| This is super big news if it’s real. Basically, given an agent with an initial set of predefined actions and goal, they’re saying “decompose this into steps and pick and action to achieve each step”. Pretty standard stuff. Then they say, hey, if you can’t solve the problem with those actions (ie. failed repeatedly when attempting to solve), write some arbitrary generic python code and use that as your action for the next step. Then save that as a new generic action, and slowly build up a library of actions to augment the initial set. The thing is, there’s no meaningful difference between the task “write code to solve this task” and “write code to solve this action”; if you can meaningfully generate code that can, without error, perform arbitrary tasks, you’ve basically solved programming. So… that would be quite a big deal.

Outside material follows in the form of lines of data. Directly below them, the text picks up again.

Computed values

With PBEsol+DMFT, we obtain for cubic GaFe (Pm-3m) a computed band gap of 0.00 eV. With r²SCAN+D3(BJ)-ATM, we obtain for rhombohedral MgSc2O4 (R3m) (remark: without LO-TO splitting) a highest optical phonon frequency at Γ of 671 1/cm. With hybrid DFT (HSE06), we obtain for trigonal InCuSb (P3m1) a DOS within ~0.2 eV of EF of 0.356 states/eV per atom and a mean magnitude of the group velocity on the Fermi surface of 12.07 10⁵ m/s. Calculations on tetragonal Ni2RuW (I-4m2) with HSE12s yield a V/N of 12.3 Å³/atom.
crystal, space group, case, method, remark, result, measured
PtS2, P21/c, -, optB88-vdW, -, computed VBM–CBM gap 1.21 eV, PtS2 (P-3m1): band gap 0.95 eV (layer-type structure)
Ag2CuSn, Fm-3m, at 4 GPa, rSCAN, -, electronic DOS in a window of about ±0.2 eV centered on the Fermi energy 0.215 states/eV per atom; average vF 12.38 10⁵ m/s, -
Sn2NbTe4, C2/m, -, RPA@PBEsol, doubtful: it includes the strain energy of another functional's geometry, enthalpy of formation -0.21 eV atom⁻¹, -
CdZn5STe3Se2, Pm, -, TASK, -, harmonic average of the effective mass of holes over crystal directions 0.369 mₑ, -
Fe3In4, C2/m, at 16 GPa, SCAN+rVV10, -, net magnetic moment μ 0.00 μB/atom, -
ordered Zn0.25Mg0.75S, P-43m, -, DFT-r2SCAN, -, GH 16.46 GPa; isotropic Young's modulus in the Voigt–Reuss–Hill (VRH) scheme 41.56 GPa; C11 52.75 GPa; C12 17.27 GPa; C44 15.67 GPa, -
Cu2CdSiTe4, Ama2, -, DFT-r2SCAN, -, "computed direct gap Eg,dir 0.538 eV", -
Fe2As2O7, P21/c, lattice fixed to that of Fe2P2O7, DFT-PBEsol, -, "⟨dNN⟩ 1.740 angstrom; ⟨dNN⟩ (As site, 4-fold coordination) 1.704 angstrom", -
PbHg4S5, I4/mmm, -, PET-OMat-S (machine-learned potential), -, bulk modulus K 59 GPa, -
C10H16N2S2, P-1, at 1 GPa, r2SCAN+D3(BJ), -, computed VBM–CBM gap 2.76 eV, -
KAuF4, P4/mmm, -, DFT-HSE06, doubtful: it includes the strain energy of another functional's geometry, enthalpy of formation -1.53 eV atom⁻¹, -
In2PbZrO6, R3, -, DFT-PBEsol, -, strong-absorption onset (α = 10 μm⁻¹) 2.839 eV; reflectance R at λ = 589 nm 19.60 %; refractive index n (λ = 589 nm) 2.589; k at 589 nm 0.000; refractive index n (λ = 193 nm) 1.703; k at 193 nm 1.523, -
Zr6TiV3Ag2, Cmcm, -, DFT-r2SCAN, not the ground state; doubtful, net magnetic moment μ 0.32 μB/atom, -
ordered Sn0.25Si0.75O2, Immm, [100] axis strained uniaxially by -0.75%, DFT-r2SCAN, -, me* 0.37 mₑ, -
TaTiIr10, Pmmm, -, r2SCAN-L, doubtful: it includes the strain energy of another functional's geometry, enthalpy of formation -0.44 eV atom⁻¹, -
BaPb3, R-3m, [0001] axis strained uniaxially by +0.75%, DFT-PBEsol, -, volume per atom 32.8 Å³/atom, -
In4Ga2Se5S, P3m1, at 4 GPa, HSE06+D3, -, volume per atom 24.7 Å³/atom, -
C3H9BrSn, P21/m, -, HLE17, doubtful, harmonic average of the effective mass of holes over crystal directions 3.898 mₑ, -
Co2B, I4/mcm, +2.4% (001) biaxial strain, DFT (LDA), -, computed VBM–CBM gap 0.00 eV, "unstrained Co2B (I4/mcm): band gap 0 eV (a metal, no gap)"
VOCl, -, "sheet, +2.4% biaxial strain in its plane", PET-OMat-S (machine-learned potential), -, energy relative to the unstrained structure 10.61 meV atom⁻¹; avg. in-plane σ2D (tension > 0) 3.159 N/m, -
Sc9In2GaN3, P-3m1, -, PET-OMat-S (machine-learned potential), -, GH 84.60 GPa; isotropic Young's modulus in the Voigt–Reuss–Hill (VRH) scheme 200.4 GPa; C11 220.1 GPa; C12 49.98 GPa; C13 48.43 GPa; C33 219.9 GPa, -
C4H5N3Se, P-1, on the lattice of C4H5N3S, r2SCAN+D3(BJ), doubtful, me* 1.93 mₑ, -
Ir4As4Te3Se, R3, -, DFT-HSE06, -, computed VBM–CBM gap 1.57 eV, -
Ga3Al2P4As, R3m, +0.5% (0001) biaxial strain, MS1, -, "computed direct gap Eg,dir 1.790 eV", -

That would be a real “Devon” that would actually be able to write arbitrary code to solve arbitrary problems. …which makes me a bit sceptical. Still, this seems to have at least worked reasonably well (as shown by being a leader on the GAIA leaderboard) so they seem to have done something that works, but I’m left wondering… If you’ve figured out how to get an agent to write error free deterministic code to perform arbitrary actions in a chain of thought process, why are you pissing around with worrying about accumulating a library of agent actions? That’s all entirely irrelevant and unnecessary. Just generate code for each step. So… something seems a bit strange around this. I’d love to see a log of the actual problem / action / code sequences. |
Anyway, this is pretty standard stuff already. In all my agent workflows the agents are able to write their own code and execute it before passing the result to the next agent. It doesn't need to be perfect since you always have an agent validating the results, sending the task back if necessary.
I haven't read the paper beyond the synopsis so I might be missing a crucial key takeaway and I presume it has a lot of additional layers.